- From: Smailus, Thomas O <Thomas.O.Smailus@boeing.com>
- Date: Thu, 25 Jun 2015 20:27:53 +0000
- To: "Tab Atkins Jr." <jackalmage@gmail.com>, "Dr. Olaf Hoffmann" <Dr.O.Hoffmann@gmx.de>
- CC: www-svg <www-svg@w3.org>
A lot of our 'content' at Boeing is hand-rolled and sits behind our intranet firewalls - so we implement content by using the grouping and XML-ness of the SVG document format and viewers allowing us to put non-SVG XML in the document (that the browser doesn't know/care about however our JavaScript libraries do know about. So there is content in SVG, just not standardized or not visible to most of the world.

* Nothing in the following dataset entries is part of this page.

According to rev-vdW-DF2, the reaction Ni(dmap)2(g) + 2 SiH3N(CH3)2(g) → NiSi2(s) + CH3N(CH3)CH2C(CH3)O(g) + CH3CHCH2(g) + 3 CH3NCH2(g) + 4 H2(g) + H2O(g) (dmap: 1-dimethylamino-2-propoxide) (remark: this method missed its lab check, putting depositions too far uphill) has an electronic energy change of the reaction, ΔE of 3.08 eV, a reaction free energy at 200 °C with each gas at 1 bar of -2.81 eV, a reaction free energy at 300 °C with each gas at 1 bar of -3.88 eV and a reaction free energy at 400 °C with each gas at 1 bar of -4.95 eV.
According to r2SCAN+rVV10//rev-vdW-DF2, deposition of solid Rh from gaseous RhF6 and Al(CH3)3 by RhF6 + 3 Al(CH3)3 → Rh + 3 Al(CH3)F2 + 6 CH3, with all other species gaseous (remark: this method missed its lab check, putting depositions too far uphill) has an electronic energy change of the reaction, ΔE of -5.84 eV, a reaction free energy at 200 °C with each gas at 1 bar of -9.81 eV, a reaction free energy at 300 °C with each gas at 1 bar of -10.53 eV and a reaction free energy at 400 °C with each gas at 1 bar of -11.23 eV.
According to RPBE//rev-vdW-DF2, the reaction MoOCl4(g) + 3 CH3OH(g) → Mo(s) + 3 HCHO(g) + 4 HCl(g) + H2O(g) (remark: this method missed its lab check, putting depositions too far uphill) has an electronic energy change of the reaction, ΔE of 3.92 eV, a reaction free energy at 200 °C with each gas at 1 bar of 0.71 eV, a reaction free energy at 300 °C with each gas at 1 bar of 0.17 eV and a reaction free energy at 400 °C with each gas at 1 bar of -0.37 eV.
According to optB88-vdW//rev-vdW-DF2, the reaction Ir(MeCp)(chd)(g) + 12 (CH3)2NNH2(g) → Ir(s) + 12 CH3NCH2(g) + 12 HCN(g) + 39/2 H2(g) (chd: 1,3-cyclohexadiene) (remark: this method missed its lab check, putting depositions too far uphill) has an electronic energy change of the reaction, ΔE of 19.63 eV, a reaction free energy at 200 °C with each gas at 1 bar of -7.44 eV, a reaction free energy at 300 °C with each gas at 1 bar of -11.89 eV and a reaction free energy at 400 °C with each gas at 1 bar of -16.40 eV.
At the rev-vdW-DF2 level, the reaction Ru(CH2CHCH2)2(cod)(g) + 3 CH3CH(CH3)OH(g) → Ru(s) + 3 CH3C(CH3)O(g) + 14/3 CH3CHCH2(g) (cod: 1,5-cyclooctadiene) (remark: this method missed its lab check, putting depositions too far uphill) shows an electronic energy change of the reaction, ΔE of 0.82 eV, a reaction free energy at 200 °C with each gas at 1 bar of -3.51 eV, a reaction free energy at 300 °C with each gas at 1 bar of -4.32 eV and a reaction free energy at 400 °C with each gas at 1 bar of -5.13 eV.
At the r2SCAN+rVV10//rev-vdW-DF2 level, the reaction Ir(EtCp)(cod)(g) + AlI3(g) + 9/2 H2(g) → IrAl(s) + 15/2 C2H4(g) + 3/2 I2(g) (cod: 1,5-cyclooctadiene) (remark: this method missed its lab check, putting depositions too far uphill) shows an electronic energy change of the reaction, ΔE of 3.29 eV, a reaction free energy at 200 °C with each gas at 1 bar of 0.76 eV, a reaction free energy at 300 °C with each gas at 1 bar of 0.17 eV and a reaction free energy at 400 °C with each gas at 1 bar of -0.40 eV.
According to r2SCAN+rVV10//rev-vdW-DF2, the reaction WCl5(g) + 2 SiCl4(g) + 13/2 H2(g) → WSi2(s) + 13 HCl(g) (remark: this method missed its lab check, putting depositions too far uphill) has an electronic energy change of the reaction, ΔE of 6.05 eV, a reaction free energy at 200 °C with each gas at 1 bar of 3.51 eV, a reaction free energy at 300 °C with each gas at 1 bar of 2.97 eV and a reaction free energy at 400 °C with each gas at 1 bar of 2.45 eV.
According to optB88-vdW//rev-vdW-DF2, the reaction 0.7234 W(s) + O2(g) → 0.04255 W17O47(s) (remark: not checked against measurements) has an electronic energy change of the reaction, ΔE of -6.47 eV, a reaction free energy at 200 °C with each gas at 1 bar of -5.56 eV, a reaction free energy at 300 °C with each gas at 1 bar of -5.38 eV and a reaction free energy at 400 °C with each gas at 1 bar of -5.20 eV.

Simulation summary

InCdBiBr2Cl4 [C2]
functional: rev-vdW-DF2
remark: doubtful: it includes the strain energy of another functional's geometry
energy of mixing from InCdBiCl6 and InCdBiBr6 in the P312 structure: -0.109 meV/atom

spinel cadmium aluminate, +1.6% uniaxial strain along [001]; GLLB-SC; electron band mass: 0.37 m_0
2H-lead(II) iodide; DFT-LDA; electron band mass: 0.29 m_0
AlGa3O6 in R3, -1% biaxial strain in the (0001) plane; GGA-PBE; electron band mass: 0.27 m_0
Al₃As₂Sb in P3m1, -1.5% biaxial strain in the (0001) plane; PBEsol+D3; electron band mass: 0.31 m_0
Hf₂KLaO₆ in Amm2; GGA-PBE (remark: doubtful); electron band mass: 0.78 m_0
SZO in Pm3̄m, on the lattice of SrTiO3; LAK; electron band mass: 0.46 m_0
GeHfO₈Si₂ in P1̄; r²SCAN; electron band mass: 0.51 m_0
zirconium orthosilicate in F4̄3m; r²SCAN; electron band mass: 0.66 m_0
ordered Ge₀.₅Si₀.₅OS in C2; GGA-PBEsol (remark: doubtful); electron band mass: 0.93 m_0
ordered KTa₀.₅Nb₀.₅O₃ in P4mm, -0.8% biaxial strain in the (001) plane; GGA-PBE (remark: doubtful); electron band mass: 0.42 m_0
ordered Mg₀.₅Zn₀.₅TiO₃ in C2/c; rSCAN; electron band mass: 2.56 m_0
ordered Mg₀.₅Zn₀.₅O in Pmn2₁, +1% uniaxial strain along [010]; PBE+D3(BJ); electron band mass: 0.28 m_0
CdH₂O₂ in P3̄m1; revTPSS; electron band mass: 0.31 m_0
LaLuO₈Ta₂ in C2, -2.4% biaxial strain in the (100) plane; r2SCAN+rVV10; electron band mass: 1.45 m_0
Al₂LuO₆Y in P3̄m1; GGA-PBEsol; electron band mass: 0.38 m_0
NaH₂AlCO₅ in Imma; GGA-PBEsol (remark: doubtful); electron band mass: 1.60 m_0
Na2WO4 in Fd-3m, -3% uniaxial strain along [111]; DFT-LDA; electron band mass: 0.52 m_0
ordered In₁.₅Ga₀.₅O₃ in R3; mBJ; electron band mass: 0.27 m_0
C₃Si₂ in I4̄m2, -1.2% uniaxial strain along [001]; DFT-LDA; electron band mass: 0.37 m_0
PtS₄Sn in P3m1, -0.8% biaxial strain in the (0001) plane; PBE+D3(BJ); electron band mass: 0.54 m_0
barium hafnium sulfide in P3m1; WC; electron band mass: 0.80 m_0
ordered Hf₀.₅Zr₀.₅GeO₄ in I4̄, +1.5% biaxial strain in the (001) plane, other dimensions held; GGA-PBEsol; electron band mass: 0.84 m_0
WMoO6 in Pm, +2.4% biaxial strain in the (001) plane; optB88-vdW (remark: doubtful); electron band mass: 1.10 m_0
24R-silicon carbide; GFN1-xTB (tight binding); electron band mass: 0.59 m_0 [experiment: SiC (α, wurtzite, P63mc): electron mass = 0.6 m_e]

Task: estimate the r2SCAN+rVV10 result for the reaction Si-O + HF → Si-F + H-O of one molecule with one Si-O bond in amorphous SiOCN with 11% H (modelled as Si40O40N18C10H14) (at one 1.65 Å bond picked for a low transition state, with the attacked Si bonded to 1 O, 2 N and 1 C, and the leaving O to 2 Si at an angle of 121° to the bond, in the product) (remark: the glass is a bond-switching model).
Answer: leaving-group distance d(Si–O_lg) at the attacked Si 3.69 Å, separation between the Si under attack and the incoming molecule's F 1.61 Å, F–H distance (F from the molecule, H the transferred atom) 1.83 Å and distance between the leaving O and the transferred H 0.96 Å

Q: What does r2SCAN+rVV10 give for the reaction Si-O + NH3 → Si-NH2 + H-O of one molecule with one Si-O bond in organosilica glass (SiCOH) with Si:CH3 = 3:1 (model composition Si30C10O55H30) (at one 1.63 Å bond picked for a low product, with the attacked Si bonded to 3 O and 1 C, and the leaving O to 2 Si at an angle of 151° to the bond, in the product) (remark: the glass is a bond-switching model)?
A: The leaving-group distance d(Si–O_lg) at the attacked Si is 3.94 Å, the separation between the Si under attack and the incoming molecule's N is 1.73 Å, the N–H distance (N from the molecule, H the transferred atom) is 1.76 Å and the distance between the leaving O and the transferred H is 1.00 Å.

Task: estimate the r2SCAN+rVV10 result for the reaction Si-O + H2O → Si-OH + H-O of one molecule with one Si-O bond in Na2Si2O5 glass (at one 1.57 Å bond picked for a low transition state, with the attacked Si bonded to 4 O, and the leaving O to 1 Si and 3 Na at angles of 119°, 119° and 120° to the bond, with the molecule beside it, before it reacts) (remark: a learned potential made the glass; other bonds change too).
Answer: leaving-group distance d(Si–O_lg) at the attacked Si 1.56 Å, separation between the Si under attack and the incoming molecule's O 3.42 Å, O–H distance (O from the molecule, H the transferred atom) 0.97 Å and distance between the leaving O and the transferred H 3.17 Å

Q: What does r2SCAN+rVV10 give for the reaction Si-O + NH3 → Si-NH2 + H-O of one molecule with one Si-O bond in BPSG with an atomic ratio B:P:Si = 3:2:14 (modeled as Si28B6P4O75) (at one 1.63 Å bond picked for a low transition state, with the attacked Si bonded to 4 O, and the leaving O to 1 P and 1 Si at an angle of 151° to the bond, in the product) (remark: the glass is a bond-switching model)?
A: The leaving-group distance d(Si–O_lg) at the attacked Si is 3.22 Å, the separation between the Si under attack and the incoming molecule's N is 1.74 Å, the N–H distance (N from the molecule, H the transferred atom) is 1.51 Å and the distance between the leaving O and the transferred H is 1.06 Å.

Task: estimate the r2SCAN+rVV10 result for the reaction Si-O + H2O → Si-OH + H-O of one molecule with one Si-O bond in a-SiO2 (1 OH per 6 Si, Si36O75H6 supercell) (reaction product at one 1.63 Å bond chosen for a low-energy saddle point, where the attacked Si had 4 O neighbours and the leaving O had 2 Si, its other bond lying at 138° to this one) (remark: the glass is a bond-switching model).
Answer: leaving-group distance d(Si–O_lg) at the attacked Si 2.63 Å, separation between the Si under attack and the incoming molecule's O 1.65 Å, O–H distance (O from the molecule, H the transferred atom) 1.65 Å and distance between the leaving O and the transferred H 0.98 Å

Q: What does r2SCAN+rVV10 give for the reaction Si-O + HF → Si-F + H-O of one molecule with one Si-O bond in Si4O5N2 glass (in the product formed at one typical bond 1.61 Å long, which had 2 O and 2 N around the attacked silicon and 2 Si around the outgoing oxygen at 167° to the bond) (remark: a learned potential made the glass)?
A: The leaving-group distance d(Si–O_lg) at the attacked Si is 2.61 Å, the separation between the Si under attack and the incoming molecule's F is 1.60 Å, the F–H distance (F from the molecule, H the transferred atom) is 3.82 Å and the distance between the leaving O and the transferred H is 0.97 Å.

Task: estimate the r2SCAN+rVV10 result for the reaction Si-O + H2O → Si-OH + H-O of one molecule with one Si-O bond in amorphous Si2N2O (at one 1.63 Å bond picked for a low transition state, with the attacked Si bonded to 3 O and 1 N, and the leaving O to 2 Si at an angle of 122° to the bond, in the product) (remark: a learned potential made the glass; the attacked bond doesn't fully break).
Answer: leaving-group distance d(Si–O_lg) at the attacked Si 1.93 Å, separation between the Si under attack and the incoming molecule's O 1.67 Å, O–H distance (O from the molecule, H the transferred atom) 2.12 Å and distance between the leaving O and the transferred H 0.99 Å

Task: estimate the r2SCAN+rVV10 result for the reaction Si-O + H2O → Si-OH + H-O of one molecule with one Si-O bond in HfSiO4 glass (at one 1.65 Å bond picked for a low transition state, with the attacked Si bonded to 4 O, and the leaving O to 1 Si and 2 Hf at angles of 102° and 127° to the bond, at the transition state) (remark: a learned potential made the glass; other bonds change too; the highest of 2 saddles; the attacked bond doesn't fully break; a higher saddle may lie on the way).
Answer: leaving-group distance d(Si–O_lg) at the attacked Si 1.76 Å, separation between the Si under attack and the incoming molecule's O 2.37 Å, O–H distance (O from the molecule, H the transferred atom) 2.29 Å and distance between the leaving O and the transferred H 1.01 Å

Q: What does r2SCAN+rVV10 give for the reaction Si-O + H2 → Si-H + H-O of one molecule with one Si-O bond in Si27C18O45H54 model of organosilicate glass (SiCOH) with a methyl-to-silicon ratio of 2:3 (at one 1.63 Å bond picked for a low product, with the attacked Si bonded to 3 O and 1 C, and the leaving O to 2 Si at an angle of 140° to the bond, with the molecule beside it, before it reacts) (remark: the glass is a bond-switching model)?
A: The leaving-group distance d(Si–O_lg) at the attacked Si is 1.63 Å, the internuclear distance r between the target silicon and the molecule's hydrogen atom that attacks it is 4.32 Å, the r(attacking H···transferred H) is 0.75 Å and the distance between the leaving O and the transferred H is 4.89 Å.

Q: What does r2SCAN+rVV10 give for the reaction Si-O + H2O → Si-OH + H-O of one molecule with one Si-O bond in La2Si2O7 glass (at one 1.61 Å bond picked for a low transition state, with the attacked Si bonded to 4 O, and the leaving O to 1 Si and 2 La at angles of 115° and 144° to the bond, with the molecule beside it, before it reacts) (remark: a learned potential made the glass; other bonds change too)?
A: The leaving-group distance d(Si–O_lg) at the attacked Si is 1.60 Å, the separation between the Si under attack and the incoming molecule's O is 3.01 Å, the O–H distance (O from the molecule, H the transferred atom) is 1.02 Å and the distance between the leaving O and the transferred H is 1.55 Å.

Task: estimate the r2SCAN+rVV10 result for the reaction Si-O + H2S → Si-SH + H-O of one molecule with one Si-O bond in SiO2 glass (in the pre-reactive complex for attack at Si in 4-fold O coordination, at a typical 1.62 Å bond to a leaving O that links 2 Si at an angle of 128°) (remark: a learned potential made the glass).
Answer: leaving-group distance d(Si–O_lg) at the attacked Si 1.62 Å, separation between the Si under attack and the incoming molecule's S 3.70 Å, S–H distance (S from the molecule, H the transferred atom) 1.33 Å and distance between the leaving O and the transferred H 1.92 Å

Q: What does r2SCAN+rVV10 give for the reaction Si-O + H2O → Si-OH + H-O of one molecule with one Si-O bond in amorphous SiOₓ with x = 1.75 (modelled as Si40O70) (at one 1.62 Å bond picked as typical, with the attacked Si bonded to 4 O, and the leaving O to 2 Si at an angle of 127° to the bond, with the molecule beside it, before it reacts) (remark: the glass is a bond-switching model)?
A: The leaving-group distance d(Si–O_lg) at the attacked Si is 1.62 Å, the separation between the Si under attack and the incoming molecule's O is 5.18 Å, the O–H distance (O from the molecule, H the transferred atom) is 0.97 Å and the distance between the leaving O and the transferred H is 3.59 Å.

Task: estimate the r2SCAN+rVV10 result for the reaction Si-O + HF → Si-F + H-O of one molecule with one Si-O bond in SiOₓ glass (x = 1.5, simulated as Si44O66) (in the product state after cleavage of one typical Si–O bond (length 1.64 Å, Si–O–Si angle 124°, Si center bound to 4 O, departing O to 2 Si)) (remark: the glass is a bond-switching model).
Answer: leaving-group distance d(Si–O_lg) at the attacked Si 3.99 Å, separation between the Si under attack and the incoming molecule's F 1.61 Å, F–H distance (F from the molecule, H the transferred atom) 2.03 Å and distance between the leaving O and the transferred H 0.96 Å

Q: What does r2SCAN+rVV10 give for the reaction Si-O + NH3 → Si-NH2 + H-O of one molecule with one Si-O bond in fluorosilicate glass (SiOF) with 7% F (modelled as Si36F8O68) (at one 1.62 Å bond picked as typical, with the attacked Si bonded to 4 O, and the leaving O to 2 Si at an angle of 141° to the bond, in the product) (remark: the glass is a bond-switching model)?
A: The leaving-group distance d(Si–O_lg) at the attacked Si is 3.36 Å, the separation between the Si under attack and the incoming molecule's N is 1.72 Å, the N–H distance (N from the molecule, H the transferred atom) is 1.71 Å and the distance between the leaving O and the transferred H is 1.00 Å.

Q: What does r2SCAN+rVV10 give for the reaction Si-O + HF → Si-F + H-O of one molecule with one Si-O bond in organosilicate glass (SiCOH) with CH2 as a quarter of its bridges (modelled as Si32C16O48H32) (at one 1.62 Å bond picked for a low transition state, with the attacked Si bonded to 3 O and 1 C, and the leaving O to 2 Si at an angle of 127° to the bond, in the product) (remark: the glass is a bond-switching model; the attacked bond doesn't fully break)?
A: The leaving-group distance d(Si–O_lg) at the attacked Si is 1.78 Å, the separation between the Si under attack and the incoming molecule's F is 1.71 Å, the F–H distance (F from the molecule, H the transferred atom) is 2.08 Å and the distance between the leaving O and the transferred H is 1.00 Å.

Q: What does r2SCAN+rVV10 give for the reaction Si-O + H2O → Si-OH + H-O of one molecule with one Si-O bond in MgSiO3 glass (at one 1.71 Å bond picked for a low product, with the attacked Si bonded to 4 O, and the leaving O to 2 Si and 1 Mg at angles of 112° and 112° to the bond, in the product) (remark: a learned potential made the glass; other bonds change too)?
A: The leaving-group distance d(Si–O_lg) at the attacked Si is 3.45 Å, the separation between the Si under attack and the incoming molecule's O is 1.68 Å, the O–H distance (O from the molecule, H the transferred atom) is 3.55 Å and the distance between the leaving O and the transferred H is 0.97 Å.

Thomas > -----Original Message----- > From: Tab Atkins Jr. [mailto:jackalmage@gmail.com] > Sent: Monday, June 08, 2015 11:29 > > I'm a core member of the CSSWG, so no, I understand what CSS is for. > SVG, however, doesn't contain very much "content" in the sense we usually > give that word in standards (as it's used for the HTML/CSS content/style > separation concept). "Content" is information that is useful in a > presentation-agnostic fashion, that is usefully extractable by machines and > can be operated on for the user's benefit in multiple interaction modalities. > At the moment, the only things that fits that bill are the elements that hold > text - <text>, <desc>, etc.